The maps, however, are not enforceable laws. Instead, state officials maintain they are a citizen's best resource for risk assessment. Since 1999, North Carolina has invested more than $100 million into its flood mapping technology, including the creation of the online Flood Risk Information System (FRIS), a free, interactive website featuring high-resolution ground studies, flood hazard forecasts, models, maps and flood insurance costs.

Another online tool, the Flood Inundation Mapping and Alert Network (FIMAN) is a real-time gauge on all waterways across the state.

"Since 1999, we have now studied over 29,000 stream miles and coastal miles, so that people along those rivers and streams along the coastline understand what their real risk is," Dorman told ABC11. "Now, I cannot require them to buy flood insurance, but, I can certainly show them what their hazard and risk really is."

FRIS, considered a national leader and exemplary for other flood-prone states, has information on more than 5.2 million structures across the state.

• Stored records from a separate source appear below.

compound & symmetry & method & result \\
\hline
Sn3Ir2La4Ge2 & C2/m & DFT (r2SCAN) & density of states at the Fermi level 0.60 per eV per atom \\
Pd3IrLa2Ge4 & P4mm & DFT (r2SCAN) & per-atom electron population of the occupied Pd(4d) states 9.2; centre of gravity of the occupied Pd 4d states with respect to the Fermi energy -3.56 eV; per-atom electron population of the occupied Ge(4s) states 1.4; centre of gravity of the occupied Ge 4s states with respect to the Fermi energy -8.96 eV; per-atom electron population of the occupied Ge(4p) states 2.8; centre of gravity of the occupied Ge 4p states with respect to the Fermi energy -3.25 eV \\
Li2(BF4)F & I41/amd & hybrid DFT (HSE06) & calculated band gap 10.09 eV \\
AgGeTeS & Cm & r²SCAN+rVV10 & bulk resistivity times mean free path along the axis where the product is largest 552 ×10⁻¹⁶ Ω m² \\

"We tie the value of the property, we tie what is the first-floor elevation, where you walk into your livable space," Dorman adds. "The homeowner is really the individual that is the first point of making those decisions, and so it's our intent, our desire to show them enough information that is the catalyst to getting them to make more resilient decisions, either in what house they buy or how they mitigate their property to become more resilient."

Dorman, whose department is part of North Carolina's Emergency Management and Department of Public Safety, maintains that and investment in flood insurance will always be a fraction of the cost of rebuilding without it.

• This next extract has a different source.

| compound | case | method | remark | O 1s BE shift (initial state only) vs. mean O BE of the defect-free film [eV] | initial-state O 1s core-level binding energy shift relative to the same atom in the defect-free structure [eV] |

"In North Carolina, of all the properties that are in the 100-year flood plain, only 30 percent of them have flood insurance. My desire would be that they would use these maps and see that it is much cheaper to buy flood insurance than to have to deal with months and years of trying to get yourself back up to where you were before an event occurred. Many of the folks that were impacted by Matthew and Florence that had national flood insurance coverage have already rebuilt. They've already gotten all their money. Their lives are moving back to where they need to be. As opposed to those who didn't, many of them have not rebuilt at this point in time."

Options for Local Governments

Flood insurance is managed by and offered through the federal government, but the National Flood Insurance Program empowers states and communities to implement their own policies to manage potential flooding - as long as the regulations are not "so restrictive they effectively take people's freedom to use their properties."

A local government cannot simply tell people they can't build in floodplains because it could prove unconstitutional; the Fifth Amendment prohibits the taking of any property "without just compensation."

Governments do possess the authority to acquire privately owned land through eminent domain, but that's only for public works projects, development of public park land or utility acquisitions of rights of way for transmission lines.

Still, if a property sustains more than 50 percent of its structure, the local community could work with the federal government on a buyout of the property. Even if that happens, though, the local government would still most likely be covering the cost of at least 25 percent of the property's pre-disaster value. In the case of Creeks Edge Townhomes, the damage never exceeded more than 50 percent of the structure.

Gerald Newton, Development Services Director for the City of Fayetteville, told the I-Team it's also an uphill battle to amend zoning ordinances where building has already taken place.

"To change that requires the legislature, requires Congress, it changes the overall regulations of environmental impact of man building on natural designs," Newton explained to ABC11.

The City of Fayetteville, however, can implement added regulations on developers when it comes to improved stormwater drainage. Newton says it's also imperative for developers, real estate agents and residents to research the flood risk to a property, and he points to FRIS in saying that information is readily available.

"That is something not just the people living here today but our kids and grandkids are going to say, 'We appreciate they took care of that,'" Newton said.